The majority of the route is steep, like the Roman Wall on Mount Baker. As you walk through the night, hour after hour, you almost forget to perceive the angle of the snow you’re climbing. Your life has three parts: left foot steps forward, right foot steps forward, breathe. The slope angle became very clear to me on the descent; what took us six hours to climb took two hours to descend.
Pushing on through the night, I find that the most challenging hour is just before sunrise. Your world is reduced to the six feet of snow illuminated just ahead. We settle into a rhythm and just as my body begins to long for sleep, the sun peeks above the horizon and splashes the landscape in beautiful shades of blue and purple. My tiny headlamp world rapidly expands and I feel like I’m climbing through a painting; I realize how lucky I am to be climbing in Ecuador and I feel a renewed sense of purpose striving onward toward the summit.
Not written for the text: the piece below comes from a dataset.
Computed values

When interstitial Ru in wurtzite ZnO in P63mc is calculated with r2SCAN (remark: the spin is unsure; a lower state may be missing; this charge state isn't settled), the local moment on the Ru atom (charge +4, in its PAW sphere) is 1.47 μB, the local moment on the Ru atom (charge +3, in its PAW sphere) is 0.79 μB, the local moment on the Ru atom (charge +1, in its PAW sphere) is 2.27 μB and the local moment on the Ru atom (charge 0, in its PAW sphere) is 1.63 μB.
We ran r2SCAN on Ru on Ge's site in alpha-quartz GeO2 in P3121 (remark: the spin is unsure) and found that its local moment on the Ru atom (charge +2, in its PAW sphere) is 1.13 μB, its local moment on the Ru atom (charge +1, in its PAW sphere) is 0.61 μB, its local moment on the Ru atom (charge -1, in its PAW sphere) is 0.79 μB and its local moment on the Ru atom (charge -2, in its PAW sphere) is 1.44 μB.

Hours pass and we know we’re getting close. After a steep snowy hill climb, we made our way across an exhilarating catwalk traverse and have just a few more obstacles between our rope team and the summit. We rejoin the normal climbers’ route as we near the summit. In doing so, we are welcomed by gusts of wind that are strong enough to make me stumble. When I look back at my team, I see two people determined to carry on. Nico and Bjorn’s resolve gives me strength, and together we make our way to the top. The summit is striking. At 19,347’ the light seems brighter, the snow seems whiter. The wind continues to blow hard enough to knock me around. This is a standout moment for all of us. On top of this gorgeous mountain, we get to experience the awesome power of the natural world. A cloud obscures part of the crater rim, but we can see down into this massive and impressive mountain. Cotopaxi is a Quichua word (Quichua being an indigenous Ecuadorian language) that roughly translates to “necklace of the moon,” which is easy to believe from the top. At the summit, I feel humbled. This isn’t just a summit to be added to the list and just as readily forgotten; breathing the thin air made even more harsh by high winds, I reveled in the magnitude of the moment and the accomplishment. It was grand.